_Passage_:
Start of Block
Chris,

Thank you for this really great response.  I don't need this right now but
wanted to understand the limitations.  If Kafka could guarantee to keep the
last N hours dirty, that would provide foundation to build on.

Thanks,

Roger

On Fri, Feb 20, 2015 at 8:16 AM, Chris Riccomini <criccom...@apache.org>
wrote:

> Hey Roger,
>
> I believe your description is correct. Kafka has a "dirty ratio" concept
> for its log-compacted topics. Once the dirty (unclean) portion of the log
> passes the "dirty ratio" (e.g. 50% of the log hasn't been clean, based on
> bytes on disk), the log cleaner kicks in. Once this happens, you can't
> restore to prior intermediate states.
>
> There has been some verbal discussion about changing the concept of a
> "dirty ratio" to be time-based. Something like, "always keep the last N
> hours dirty". This would allow you to restore to any state within the last
> N hours (but not prior, as you point out). The nice thing about this
> approach is that it gives a very clear guarantee about how far back you can
> go.
>
> If you wanted to restore to a point in time prior to the last cleaning,
> then you'd have to keep some sort of snapshot, as you suggest. There might
> be other tricks you could play, but nothing is coming to mind.
End of Block
_Instructions for the task_: List every remark placed in round parentheses in the email exchange about Kafka's log cleaning, in order of appearance.

_Information provided_:
Start of Block
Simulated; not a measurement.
{"material": "amorphous Co₅₉B₃₀Zr₁₁", "nominal_atomic_percent": {"B": 30.0, "Co": 59.0, "Zr": 11.0}, "how_its_cells_were_made": "The learned potential PET-OMat-S 1.0 cooled 4 melts of about 100 atoms (starting temperature 3100 to 3700 K) at 85 to 100 K/ps, with its pressure corrected to DFT's, to 45% of their starting temperature, and then to 300 K in a few ps. VASP, in r²SCAN at one k-point, with collinear spin from a ferromagnetic start, then relaxed each glass's atoms and volume at 0 K. So fast a quench leaves more disorder than a real glass has, and the composition may really crystallise or unmix.", "cell": "Number 2 of 4. One cell's values scatter about the glass's.", "atoms_in_the_cell": {"B": 30, "Co": 60, "Zr": 11}, "structure": {"method": "A learned potential's quench, relaxed in r²SCAN by VASP.", "cubic_cell_side_angstrom": 10.147, "positions_angstrom": {"B": [[4.99, 8.98, 2.62], [5.5, 0.07, 10.02], [9.07, 6.26, 8.3], [4.07, 2.67, 7.86], [9.8, 4.92, 7.47], [4.14, 3.45, 4.76], [3.03, 6.59, 9.68], [6.92, 7.51, 9.53], [5.46, 5.25, 1.55], [7.17, 2.9, 6.78], [4.45, 3.91, 0.82], [7.37, 0.06, 4.84], [5.86, 3.73, 4.29], [8.62, 5.69, 9.93], [2.53, 9.79, 9.95], [7.82, 7.56, 7.94], [6.17, 0.04, 1.72], [0.3, 4.8, 4.7], [4.81, 2.87, 9.55], [9.6, 0.73, 1.51], [8.46, 0.68, 9.0], [1.74, 1.25, 9.58], [0.98, 2.33, 6.56], [2.45, 5.89, 6.39], [4.1, 8.37, 6.66], [8.3, 5.84, 2.66], [1.46, 8.85, 0.87], [9.41, 6.23, 1.29], [0.35, 3.4, 7.87], [5.17, 5.57, 7.73]], "Co": [[8.65, 4.27, 1.25], [7.14, 6.28, 1.02], [2.19, 0.05, 7.87], [2.64, 6.28, 3.1], [5.36, 2.59, 6.03], [3.25, 5.46, 1.09], [7.05, 9.31, 8.71], [3.74, 4.52, 9.1], [9.17, 0.89, 5.31], [9.91, 8.88, 1.99], [9.26, 7.69, 9.89], [5.83, 8.47, 0.73], [5.06, 6.43, 9.81], [2.97, 2.22, 5.98], [0.15, 9.98, 9.84], [2.14, 2.72, 8.34], [6.38, 4.06, 0.2], [7.04, 5.76, 8.53], [7.93, 0.63, 2.96], [5.4, 8.76, 4.83], [3.87, 1.15, 9.35], [3.5, 6.74, 7.75], [4.41, 4.01, 2.84], [9.77, 8.76, 4.61], [0.62, 2.79, 4.6], [5.26, 2.0, 1.23], [2.08, 8.25, 6.34], [6.68, 4.65, 5.96], [0.82, 6.6, 7.43], [4.9, 6.95, 2.48], [10.14, 1.44, 8.02], [9.37, 2.45, 2.72], [6.52, 5.44, 3.4], [8.67, 4.33, 3.93], [5.78, 7.55, 7.37], [1.56, 0.63, 1.42], [6.88, 3.17, 2.54], [2.49, 4.47, 4.53], [8.02, 9.77, 0.65], [9.94, 6.76, 3.28], [6.5, 1.58, 9.27], [4.22, 8.78, 8.99], [0.37, 0.53, 3.43], [7.44, 2.39, 4.78], [1.73, 8.03, 9.11], [3.96, 0.09, 1.41], [3.44, 9.95, 5.5], [7.44, 8.83, 6.19], [1.25, 0.47, 5.68], [9.1, 3.35, 6.25], [7.76, 1.07, 7.11], [0.23, 2.39, 0.34], [1.19, 6.97, 1.27], [1.23, 4.38, 6.42], [1.27, 6.58, 4.98], [2.73, 2.88, 0.68], [3.81, 4.41, 6.7], [5.82, 3.69, 8.02], [7.93, 1.96, 0.89], [3.36, 7.99, 1.0]], "Zr": [[5.2, 0.35, 7.23], [2.39, 8.8, 3.44], [4.64, 6.28, 5.1], [2.64, 1.93, 3.3], [0.98, 4.41, 2.29], [9.76, 9.03, 7.42], [8.38, 3.43, 8.83], [8.57, 6.36, 5.8], [1.01, 5.11, 9.49], [5.35, 1.03, 3.82], [7.36, 8.23, 3.09]]}}, "density": {"method": "The volume that VASP's r²SCAN gave after the learned potential's quench.", "known_error": "Against 31 measured amorphous metals it was 3% high on average, and its root-mean-square error in a change was 9%.", "g_per_cm3": 7.73}}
End of Block
_Solution to the exercise_:
- unclean
- e.g. 50% of the log hasn't been clean, based on bytes on disk
- but not prior, as you point out